Monkey! Gorilla! Chimpanzee!

I still can’t get over what happened in the course of the game “I Love Bees” and what was achieved. Especially that relay challenge.

I was sitting in my office when I started thinking about my university orientation games. A few years ago, there was a lot of noise made about a bunch of university students rushing onto a pedestrian crossing and doing some juvenile cheer. That incident is actually quite representative of the games we play during orientation.

The standard orientation programme when it comes to games is to divide the people participating into groups and get them to run from station to station where each station would have some random challenge they would have to accomplish or some game where they would have to compete with another group. There would also be the occasional mass game for everyone in the programme.

I was part of a few committees for such programmes and the aim for us when planning the games was to facilitate bonding between people in their respective groups and allow them to have fun. That was it. We tried our best but whether people built lasting friendships from the few days of camp depended a lot more on what happened after those few days then whatever we planned for them to do during it.

The allocation of the members to a group was also rather arbitrary and sometimes it was a matter of the organisers wanting to put the eye candy into their own group.

The thing is what if we adopted the model of an Alternate Reality Game like “I Love Bees” and adapt it to plan an orientation programme for our freshies. It is probably going to be a bit more work but I think there are a lot of advantages.

Firstly, I think it would be fun.

Second, I think if executed properly, the whole game can definitely be more challenging than the station games we play. In fact, one of the chief complains we hear is that such station games are usually childish.

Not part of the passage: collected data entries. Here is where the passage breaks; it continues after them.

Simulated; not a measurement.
{"material": "amorphous Si₆₇La₃₃ oxynitride with 39% N", "nominal_atomic_percent": {"La": 13.01, "N": 23.62, "O": 36.94, "Si": 26.42}, "how_its_cells_were_made": "The learned potential PET-MAD-S 1.6 cooled 6 melts of about 100 atoms (starting temperature 3700 to 4300 K) at 81 to 94 K/ps, with its pressure corrected to DFT's, to 45% of their starting temperature, and then to 300 K in a few ps. VASP, in r²SCAN+rVV10 without spin, then relaxed each glass's atoms and volume at 0 K. Springs kept the hot anions from pairing. So fast a quench leaves more disorder than a real glass has, and the composition may really crystallise or unmix.", "cell": "Number 3 of 6. One cell's values scatter about the glass's.", "atoms_in_the_cell": {"La": 13, "N": 23, "O": 37, "Si": 26}, "structure": {"method": "A learned potential's quench, last relaxed in r²SCAN+rVV10 by our DFT code.", "cubic_cell_side_angstrom": 10.92, "positions_angstrom": {"La": [[10.53, 2.65, 5.78], [0.96, 1.64, 9.65], [5.49, 3.47, 9.47], [8.33, 10.7, 8.48], [7.27, 7.39, 9.23], [5.86, 8.7, 5.97], [4.39, 10.58, 8.92], [0.83, 0.34, 2.87], [1.95, 6.12, 8.83], [1.13, 6.98, 2.58], [7.57, 7.63, 2.02], [4.62, 9.73, 2.62], [10.56, 8.91, 5.97]], "N": [[2.05, 2.03, 1.28], [3.65, 0.45, 4.24], [2.89, 4.41, 2.67], [3.77, 7.21, 7.11], [8.93, 0.75, 3.83], [8.45, 1.47, 6.57], [1.47, 6.91, 5.27], [8.17, 5.97, 3.66], [6.19, 1.07, 5.43], [3.74, 4.5, 7.68], [2.14, 4.06, 5.45], [4.09, 5.86, 4.85], [3.45, 8.75, 4.75], [0.29, 5.05, 7.17], [3.72, 7.19, 2.28], [5.67, 5.22, 2.57], [7.9, 2.99, 10.07], [0.29, 4.42, 1.91], [5.96, 7.85, 3.77], [8.92, 5.61, 8.82], [9.34, 5.01, 0.46], [0.25, 9.11, 10.47], [6.27, 5.96, 6.87]], "O": [[1.01, 8.12, 8.02], [1.88, 9.4, 1.68], [9.28, 6.73, 6.22], [10.63, 5.13, 4.57], [2.35, 10.52, 10.1], [3.54, 10.33, 6.86], [7.74, 1.0, 1.11], [5.58, 7.83, 0.34], [6.21, 1.17, 8.3], [4.64, 3.1, 1.0], [0.74, 4.04, 10.0], [6.77, 4.04, 4.8], [10.11, 7.74, 4.05], [3.91, 2.08, 6.5], [8.05, 9.87, 5.81], [4.4, 0.42, 0.91], [9.75, 10.33, 1.67], [4.05, 5.52, 0.26], [9.86, 2.39, 1.13], [9.41, 8.6, 8.32], [8.71, 4.36, 6.46], [6.29, 9.26, 8.28], [0.84, 2.51, 3.62], [8.39, 8.94, 10.79], [3.02, 8.03, 10.63], [1.03, 6.34, 0.16], [4.45, 3.07, 4.28], [3.59, 1.98, 9.89], [1.52, 2.48, 7.49], [10.91, 10.59, 8.07], [1.28, 10.45, 5.12], [7.17, 9.93, 2.6], [9.59, 0.88, 10.06], [8.16, 3.63, 2.58], [10.01, 7.76, 1.55], [6.45, 3.36, 7.19], [6.79, 5.32, 10.28]], "Si": [[7.95, 0.48, 5.19], [6.79, 1.8, 6.9], [4.57, 5.76, 6.8], [4.33, 4.58, 1.64], [2.82, 3.26, 6.88], [8.33, 0.1, 2.36], [9.54, 3.88, 1.73], [0.98, 5.37, 5.67], [4.56, 1.61, 5.04], [7.07, 4.59, 6.3], [1.89, 9.26, 0.06], [3.41, 4.32, 4.31], [9.84, 9.02, 0.6], [3.04, 7.35, 5.57], [8.29, 4.64, 10.07], [0.15, 5.0, 0.23], [4.14, 7.17, 0.65], [9.45, 6.35, 4.58], [3.62, 1.79, 0.63], [4.9, 6.64, 3.42], [10.91, 9.11, 8.79], [7.17, 4.68, 3.37], [2.93, 10.26, 5.34], [1.54, 3.3, 2.33], [9.6, 5.49, 7.34], [8.69, 1.85, 0.08]]}}, "density": {"method": "The volume that VASP's r²SCAN+rVV10 gave after the learned potential's quench.", "known_error": "It was 4% from the measured density (root mean square) in 45 oxide glasses and dense films.", "g_per_cm3": 4.4}, "thermal_conductivity": {"method": "Calculated by the harmonic theory of Allen and Feldman, in r²SCAN+rVV10 without spin, by our plane-wave PAW DFT code. That relaxed the cell's atoms again at its volume, to 0.003 eV/Å, and found its force constants by perturbation theory, at 500 eV and Γ. They were interpolated to 4×4×4 wavevectors, with the long-ranged forces of the Born charges. A mode's diffusivity sums its couplings to the others by the heat flux, and we gave that sum's delta function a Gaussian's standard deviation of 1.4 meV, which is four spacings of the lower half of the modes. The modes have Bose–Einstein statistics, and the structure is frozen at every temperature. Anharmonicity, the long free paths of sound waves, any electrons' heat and a film's interfaces are left out.", "known_error": "It usually reads low, and it failed its check on films. For about 55 bulk oxide glasses at room temperature, it gave a median 0.8 of the measured value, and 0.65 to 1.1 for eight in ten. About a quarter of those were measured as diffusivities, which we multiplied by our own heat capacities. For 19 oxide and nitride films the median was 0.8 too, but that range was 0.5 to 1.6, and it predicted the changes between one laboratory's films no better than assuming none. In–Zn and In–Ga–Zn oxides read 0.45 to 0.75, and no oxide of Hf or Zr could be checked. Other temperatures are nearly unchecked, and the cold values can be much lower still, as Si₃N₄'s was at 100 K.", "at_300_k_w_per_m_k": 0.716, "along_x_y_and_z_at_300_k_w_per_m_k": [0.767, 0.705, 0.676], "by_temperature_w_per_m_k": {"100 K": 0.344, "150 K": 0.481, "200 K": 0.583, "250 K": 0.658, "300 K": 0.716, "400 K": 0.794, "500 K": 0.842, "600 K": 0.872}}, "dielectric_response": {"method": "Perturbation theory in r²SCAN+rVV10 by our DFT code, on a shifted 2×2×2 mesh, with the ions' part from the harmonic modes at Γ. One soft mode can dominate that part in a cell.", "known_error": "These weren't themselves checked against measurements. In 356 oxide cells both constants were a median 2% above those of a method in VASP, whose static constant erred by about 25% against measured oxides. That one was 1.6 to 1.8 times too high for five of nine films with much La or Zr, and only 0.4 to 0.6 of the four highest measured constants, those of Nb₂O₅, SrTa₂O₆, LaLuO₃ and a bismuth borate.", "electronic_dielectric_constant": 3.78, "static_dielectric_constant": 13.7, "mean_born_charges_e": {"La": 4.11, "N": -2.42, "O": -2.15, "Si": 3.14}}, "run_times": ["r²SCAN+rVV10 relaxation, perturbation theory with a field and Allen–Feldman sums in our DFT code (99 atoms): 416 s on 16 vCPUs (AMD EPYC)."]}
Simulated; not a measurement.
{"material": "amorphous Si₄₉Al₁₇B₁₇Ca₁₇ oxide", "nominal_atomic_percent": {"Al": 6.39, "B": 6.39, "Ca": 6.39, "O": 62.41, "Si": 18.42}, "how_its_cells_were_made": "The learned potential PET-MAD-S 1.6 cooled 6 melts of about 99 atoms (starting temperature 4000 to 4500 K) at 110 to 120 K/ps, with its pressure corrected to DFT's, to 45% of their starting temperature, and then to 300 K in a few ps. VASP, in r²SCAN+rVV10 without spin, then relaxed each glass's atoms and volume at 0 K. Springs kept the hot anions from pairing. So fast a quench leaves more disorder than a real glass has, and the composition may really crystallise or unmix.", "caution": "Some of these results are doubtful; see the notes after them.", "cell": "Number 4 of 6. One cell's values scatter about the glass's.", "atoms_in_the_cell": {"Al": 6, "B": 6, "Ca": 6, "O": 62, "Si": 19}, "structure": {"method": "A learned potential's quench, last relaxed in r²SCAN+rVV10 by our DFT code.", "cubic_cell_side_angstrom": 11.007, "positions_angstrom": {"Al": [[2.01, 1.08, 6.45], [10.98, 5.59, 6.2], [10.33, 4.07, 9.97], [1.12, 5.98, 0.5], [8.11, 10.16, 4.72], [2.15, 4.03, 5.17]], "B": [[2.58, 10.3, 0.22], [1.63, 9.31, 5.94], [8.67, 8.3, 1.35], [5.75, 10.81, 3.33], [3.92, 2.13, 9.94], [7.98, 7.45, 3.79]], "Ca": [[6.63, 0.14, 10.58], [10.65, 2.73, 4.08], [9.85, 10.04, 10.21], [4.62, 10.11, 5.7], [7.05, 7.15, 6.58], [3.36, 6.72, 6.46]], "O": [[2.37, 9.74, 10.02], [8.4, 2.11, 6.98], [0.19, 6.11, 1.93], [3.75, 8.59, 2.13], [6.27, 0.61, 7.18], [3.77, 3.72, 2.4], [8.41, 4.67, 2.37], [9.09, 7.71, 9.4], [4.06, 8.13, 4.72], [0.72, 8.06, 9.03], [6.46, 7.47, 9.05], [5.27, 5.78, 7.05], [1.49, 8.16, 6.36], [1.11, 4.42, 3.75], [1.57, 10.53, 1.1], [8.63, 0.19, 0.7], [4.14, 2.83, 0.05], [6.49, 10.86, 4.42], [10.02, 3.52, 0.6], [5.29, 9.73, 9.62], [6.05, 4.21, 3.55], [5.29, 3.08, 7.01], [1.65, 5.18, 6.39], [8.57, 2.16, 2.41], [7.57, 8.42, 0.37], [10.78, 1.07, 2.14], [8.53, 10.58, 6.33], [6.01, 10.33, 2.03], [8.24, 7.64, 2.5], [8.79, 4.1, 9.19], [2.16, 7.28, 0.02], [0.95, 0.91, 7.82], [1.92, 10.51, 5.57], [1.99, 2.12, 1.39], [2.68, 1.82, 9.51], [8.24, 0.18, 8.91], [2.09, 4.55, 0.44], [5.33, 8.59, 7.1], [3.73, 0.96, 6.87], [10.91, 5.8, 10.09], [7.63, 5.86, 10.71], [3.77, 4.6, 4.84], [9.86, 8.72, 1.03], [7.5, 4.65, 6.89], [0.37, 1.02, 10.47], [9.05, 10.81, 3.45], [4.53, 6.23, 2.88], [5.0, 1.66, 9.22], [10.22, 6.44, 7.51], [7.64, 6.19, 4.34], [10.14, 4.01, 6.24], [7.87, 8.43, 4.74], [3.56, 7.78, 8.79], [4.34, 10.91, 3.41], [1.64, 2.36, 5.36], [2.08, 6.93, 3.53], [7.38, 3.33, 0.29], [10.69, 6.36, 4.63], [6.14, 4.3, 9.13], [3.83, 10.74, 0.63], [8.27, 3.55, 4.71], [0.5, 3.24, 9.06]], "Si": [[3.59, 7.48, 3.35], [4.52, 4.7, 3.43], [5.14, 8.48, 8.69], [8.62, 3.41, 1.36], [5.97, 4.46, 7.52], [5.05, 1.58, 7.58], [4.36, 10.05, 1.98], [0.92, 1.01, 1.02], [9.17, 0.64, 2.11], [0.71, 6.01, 3.43], [10.5, 6.97, 8.97], [7.46, 4.38, 10.05], [1.09, 1.78, 9.16], [2.23, 8.15, 9.71], [7.64, 7.37, 10.16], [7.93, 0.59, 7.41], [7.57, 4.66, 3.74], [2.96, 3.39, 1.06], [8.6, 3.57, 6.34]]}}, "density": {"method": "The volume that VASP's r²SCAN+rVV10 gave after the learned potential's quench.", "known_error": "It was 4% from the measured density (root mean square) in 45 oxide glasses and dense films.", "g_per_cm3": 2.48}, "thermal_conductivity": {"method": "Calculated by the harmonic theory of Allen and Feldman, in r²SCAN+rVV10 without spin, by our plane-wave PAW DFT code. That relaxed the cell's atoms again at its volume, to 0.003 eV/Å, and found its force constants by perturbation theory, at 500 eV and Γ. They were interpolated to 4×4×4 wavevectors, with the long-ranged forces of the Born charges. A mode's diffusivity sums its couplings to the others by the heat flux, and we gave that sum's delta function a Gaussian's standard deviation of 1.5 meV, which is four spacings of the lower half of the modes. The modes have Bose–Einstein statistics, and the structure is frozen at every temperature. Anharmonicity, the long free paths of sound waves, any electrons' heat and a film's interfaces are left out.", "known_error": "It usually reads low, and it failed its check on films. For about 55 bulk oxide glasses at room temperature, it gave a median 0.8 of the measured value, and 0.65 to 1.1 for eight in ten. About a quarter of those were measured as diffusivities, which we multiplied by our own heat capacities. For 19 oxide and nitride films the median was 0.8 too, but that range was 0.5 to 1.6, and it predicted the changes between one laboratory's films no better than assuming none. In–Zn and In–Ga–Zn oxides read 0.45 to 0.75, and no oxide of Hf or Zr could be checked. Other temperatures are nearly unchecked, and the cold values can be much lower still, as Si₃N₄'s was at 100 K.", "at_300_k_w_per_m_k": 0.794, "along_x_y_and_z_at_300_k_w_per_m_k": [0.782, 0.736, 0.863], "by_temperature_w_per_m_k": {"100 K": 0.415, "150 K": 0.565, "200 K": 0.667, "250 K": 0.739, "300 K": 0.794, "400 K": 0.867, "500 K": 0.913, "600 K": 0.943}}, "dielectric_response": {"method": "Perturbation theory in r²SCAN+rVV10 by our DFT code, on a shifted 2×2×2 mesh, with the ions' part from the harmonic modes at Γ. One soft mode can dominate that part in a cell.", "known_error": "These weren't themselves checked against measurements. In 356 oxide cells both constants were a median 2% above those of a method in VASP, whose static constant erred by about 25% against measured oxides. That one was 1.6 to 1.8 times too high for five of nine films with much La or Zr, and only 0.4 to 0.6 of the four highest measured constants, those of Nb₂O₅, SrTa₂O₆, LaLuO₃ and a bismuth borate.", "electronic_dielectric_constant": 2.39, "static_dielectric_constant": 6.05, "mean_born_charges_e": {"Al": 2.64, "B": 2.02, "Ca": 2.35, "O": -1.64, "Si": 3.15}}, "notes_on_the_results": {"caution": ["In this cell, as last relaxed in r²SCAN+rVV10 by our DFT code, boron has only two neighbours within 2 Å at 1 of 6 sites. The learned potential's fast quench often leaves such atoms, which a real glass needn't have. In r²SCAN+rVV10, cells with them typically have a harmonic mode at 1,800 to 2,100 cm⁻¹, which cells without them lack."]}, "run_times": ["r²SCAN+rVV10 relaxation, perturbation theory with a field and Allen–Feldman sums in our DFT code (99 atoms): 393 s on 16 vCPUs (AMD EPYC)."]}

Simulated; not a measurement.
{"formula": "SrPdPtIn2", "space_group": "P4/nmm", "property": "orbital make-up of the electronic states", "method": {"name": "r²SCAN, with Löwdin's projections of the states", "program": "our DFT code", "known_error": "In our tests on 61 crystals, our DFT code and VASP agreed within 0.05 eV on a centre and 1 point on a share nine times in ten, but another choice of orbitals often changes a share by 10 to 60% of itself, and typically moves a centre by 0.1 eV, or by 0.3 for an early metal's d and 0.7 for a metal's p."}, "notes": ["Our DFT code projects the states on free atoms' orbitals, made orthogonal by Löwdin's method, and our own script averages over energy, so counts and shares are approximate.", "A shell's centre is the mean energy of the middle 80% of its filled states, over all its element's atoms, and its marks are the means around their 10% and 90% points. Its count includes its share of the bonds, so a formally empty shell has one too.", "Energies are from the Fermi level, and states are counted down to −12 eV, or −17 for In 5s and In 5p. A shell may have gaps between its marks, so its centre is a mean and needn't be a level. Weight in a distant band can pull a mark far out, and the centre too.", "Densities of states are of both spins, and are converged to about 5%, except beside narrow peaks and in dips. Those at the Fermi level are averaged over about 0.1 eV, so beside a steep edge they take in its tail.", "The rest of the states lies in shells that aren't named, such as most elements' outer s, or in no orbital, as between the atoms. Most metals' empty p shells aren't projected on, so their neighbours' counts and shares take in part of that weight.", "The empty d shell of Sr is projected on for the shares, and not for the counts.", "The d shell of Sr is wide enough to take in part of the neighbours' states, so its weight at the Fermi level can be too high.", "These states are calculated without spin–orbit coupling, which would split In 5p and Pt 5d."], "values": {"filled_shells": {"Pd 4d": {"electrons_per_atom": 9.4, "centre_eV": -2.96, "lower_mark_eV": -4.0, "upper_mark_eV": -2.1}, "Pt 5d": {"electrons_per_atom": 9.2, "centre_eV": -3.12, "lower_mark_eV": -4.3, "upper_mark_eV": -2.1}, "In 5s": {"electrons_per_atom": 1.3, "centre_eV": -5.73, "lower_mark_eV": -7.8, "upper_mark_eV": -1.4}, "In 5p": {"electrons_per_atom": 2.2, "centre_eV": -2.75, "lower_mark_eV": -5.7, "upper_mark_eV": -0.3}}, "states_at_the_fermi_level_per_eV_per_atom": 0.48, "mean_states_per_eV_per_atom_in_ranges_from_the_fermi_level": {"−1.5 to 0 eV": 0.39, "−0.3 to 0 eV": 0.49, "0 to 0.3 eV": 0.46, "0 to 1.5 eV": 0.44}, "shares_at_the_fermi_level_percent": {"In 5p": 45, "Sr 4d": 17, "Pt 5d": 10, "Pd 4d": 10, "In 5s": 7, "the rest": 10}, "states_at_the_fermi_level_per_eV_per_atom_of_its_element": {"Sr 4d": 0.4, "Pd 4d": 0.24, "Pt 5d": 0.25, "In 5s": 0.083, "In 5p": 0.54}}, "structure": {"origin_choice": 2, "cell": {"a": 4.694, "c": 10.629}, "sites": [["Sr", "2c", 0.25, 0.25, 0.2408], ["Pd", "2a", 0.75, 0.25, 0], ["Pt", "2c", 0.25, 0.25, 0.6311], ["In", "2b", 0.75, 0.25, 0.5], ["In", "2c", 0.25, 0.25, 0.8802]], "relaxed_in": "r²SCAN", "starting_structure": "a calculated one from the Open Quantum Materials Database"}, "ground_state": {"method": "r²SCAN", "program": "our DFT code", "energy_above_hull_meV_per_atom": 12, "magnetic_order": "none"}, "notes_on_the_results": {"notes": ["Within 1.5 eV of the Fermi level the density of states, per eV and atom and averaged over about 0.1 eV, is highest (0.52) at +0.65 eV. Within 1.5 eV of the Fermi level it is lowest (0.26) at the lower end of that range."]}, "run_times": {"this_property": ["Our DFT code, r²SCAN single point with density of states, 2 runs (10 atoms, 256 k-points, 1,372-point k-mesh for the density of states): 18 to 28 s each on 16 vCPUs (AMD EPYC).", "Of these, the runs added for the analysis of the shells (methods run: r²SCAN) used 4.8 vCPU-minutes.", "Of these, the runs added for the analysis of the Fermi level (methods run: r²SCAN) used 7.5 vCPU-minutes.", "A calculation may also rest on runs that weren't added for it."]}}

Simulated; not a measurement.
{"formula": "Li2MoO3(TeO3)", "space_group": "P2_1/c", "property": "relaxed structure and ground state", "method": {"name": "AM05", "program": "VASP 6.6.1", "in_general": "The crystal is relaxed with density functional theory in VASP, a plane-wave PAW code, using AM05, a GGA functional, with spin. DFT starts from a learned potential's guess (PET-MAD or PET-OMat) where that lies near the starting structure, and from the starting structure too where the guess goes far. A few collinear magnetic orders are tried wherever a moment survives, and the relaxation keeps the starting symmetry unless such an order lowers it. All this is at 0 K, for perfectly ordered crystals, without zero-point energy, spin–orbit coupling, a Hubbard U or long-range dispersion forces. VASP gives the energies, forces and stresses, and our own optimiser moves the atoms and the cell, with the stress corrected for the finite cutoff."}, "values": {"volume_Å3_per_atom": 12.29, "density_g_per_cm3": 4.51, "band_gap_eV": 2.94, "least_direct_gap_eV": 3.02, "magnetic_order": "none"}, "structure": {"cell": {"a": 5.362, "b": 13.178, "c": 8.474, "beta": 124.85}, "sites": [["Li", "4e", 0.0372, 0.0652, 0.2364], ["Li", "4e", 0.2648, 0.1459, 0.0216], ["Mo", "4e", 0.4737, 0.0935, 0.7547], ["Te", "4e", 0.1819, 0.7091, 0.9308], ["O", "4e", 0.1521, 0.06, 0.7563], ["O", "4e", 0.1913, 0.694, 0.7036], ["O", "4e", 0.2266, 0.2507, 0.6959], ["O", "4e", 0.3077, 0.0176, 0.1614], ["O", "4e", 0.322, 0.0955, 0.5097], ["O", "4e", 0.3296, 0.6537, 0.4621]], "relaxed_in": "AM05", "starting_structure": "a measured one from the Crystallography Open Database", "before_relaxation": {"space_group": "P2_1/c", "cell": {"a": 5.383, "b": 13.003, "c": 8.454, "beta": 124.62}, "sites": [["Li", "4e", 0.0323, 0.07, 0.2329], ["Li", "4e", 0.2581, 0.1476, 0.0164], ["Mo", "4e", 0.4702, 0.0897, 0.7528], ["Te", "4e", 0.1861, 0.7078, 0.9346], ["O", "4e", 0.1642, 0.0534, 0.7641], ["O", "4e", 0.1935, 0.6919, 0.7115], ["O", "4e", 0.2164, 0.2489, 0.6916], ["O", "4e", 0.3038, 0.0197, 0.1633], ["O", "4e", 0.3102, 0.0909, 0.5079], ["O", "4e", 0.3346, 0.6559, 0.4671]]}}, "measured": ["Measured at 293 K: a = 5.383 Å, b = 13.003 Å, c = 8.454 Å and β = 124.62° (Nguyen and Halasyamani, Inorganic Chemistry, 2012; COD 4330275). The relaxed volume is 0.9% larger. In the measured cell, the relaxed fractional coordinates put every atom within 0.11 Å of its measured place."], "notes_on_the_results": {"notes": ["Relaxed Li₂MoO₃(TeO₃): space group P2_1/c, 40 atoms in the primitive cell, 12.29 Å³ per atom, 4.51 g/cm³", "Neighbours: Li1 has 5 O (4 at 1.95 to 2.07 and 1 at 2.73 Å) [1 more O at 2.97 Å]. Li2 has 5 O at 2.00 to 2.27 Å. Mo has 6 O (3 at 1.74 to 1.79 and 3 at 2.09 to 2.35 Å) [MoO₆ octahedron, uneven bonds, angles 76 to 104°]. Te has 3 O (1 at 1.89, 1 at 1.93 and 1 at 1.96 Å) [TeO₃ trigonal pyramid]. O1 has 1 Mo at 1.79 Å and 2 Li at 1.96 and 2.27 Å. O2 has 1 Te at 1.96 Å, 1 Mo at 2.09 Å and 1 Li at 2.17 Å. O3 has 1 Te at 1.89 Å, 2 Li at 2.10 and 2.73 Å and 1 Mo at 2.35 Å. O4 has 1 Mo at 1.75 Å and 2 Li at 1.99 and 2.00 Å. O5 has 1 Mo at 1.74 Å and 1 Li at 1.95 Å. O6 has 1 Te at 1.93 Å, 2 Li at 2.07 and 2.10 Å and 1 Mo at 2.15 Å. The shortest Li–Li distance is 2.91 Å and Li–Mo 3.12 Å.", "Elemental O couldn't be calculated in AM05, so there is no formation energy.", "Magnetism: no moments survive from a start with parallel spins.", "Band gap (AM05): 2.94 eV, indirect, from Γ to the zone-boundary point k = (0, 0.5, 0.5). The least direct gap is 3.02 eV, at Γ. Here k is in the reciprocal axes of the conventional cell."]}, "run_times": {"this_calculation": ["The learned potential PET-MAD, first guess at the structure, which DFT may not use (40 atoms): 56 s on 4 vCPUs (AMD EPYC).", "VASP, AM05 single point, 2 runs (40 atoms): 4.4 min (12 k-points, spin-polarised, light settings) and 6.5 min (48 k-points) on 32 vCPUs.", "The learned potential PET-OMat, finite-difference Hessian to precondition DFT's relaxation (40 atoms): 15 s on 4 vCPUs (Intel Xeon).", "VASP, AM05 relaxation (40 atoms, 12 k-points, 5 steps): 8.1 min on 32 vCPUs (AMD EPYC).", "VASP, AM05 single point with band energies (40 atoms, 20 k-points, bands at 125 k-points): 21 min on 32 vCPUs (AMD EPYC).", "Together these used 21 vCPU-hours."]}}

Thirdly, I think such a game would build a greater sense of community between the participants. Instead of just focusing on a group of participants, the community will be of all the participants.

Fourthly, it allows people to form their own groups which seems to be a natural process that happens in the course of the game “I Love Bees”. I’m not really sure the science behind the formation of such groups, but I think it has to do with basically people with similar interests coming together yet each of them has a different skill set that can enhance the group. I think the natural formation of such groups within the ARG will be more beneficial than the arbitrary allocation of people into groups.

Finally, I think such an ARG-modelled orientation programme will actually teach our university students skill sets that can help them thrive in university and introduce to them the tools they can use to communicate and collaborate effectively. Imagine an ARG like “I Love Bees” played as an orientation game.

After the game, the participants know the strengths and skill sets of a group of people in university when it comes to seaching for information, putting them together and analyzing them. Next time when an individual is hit with a piece of data that he/she cannot understand, that individual already knows a larger pool of people they can turn to and actually know who might be better suited to the task. Also, it might help encourage a culture when something is not known, that it is put out for the whole university to help search for info, collate and interpret them.

Finally, about the title of the post. I think most university students will recognise it as a cheer done at such orientation programmes. In fact, it was the cheer done by the bunch of students at the pedestrian crossing.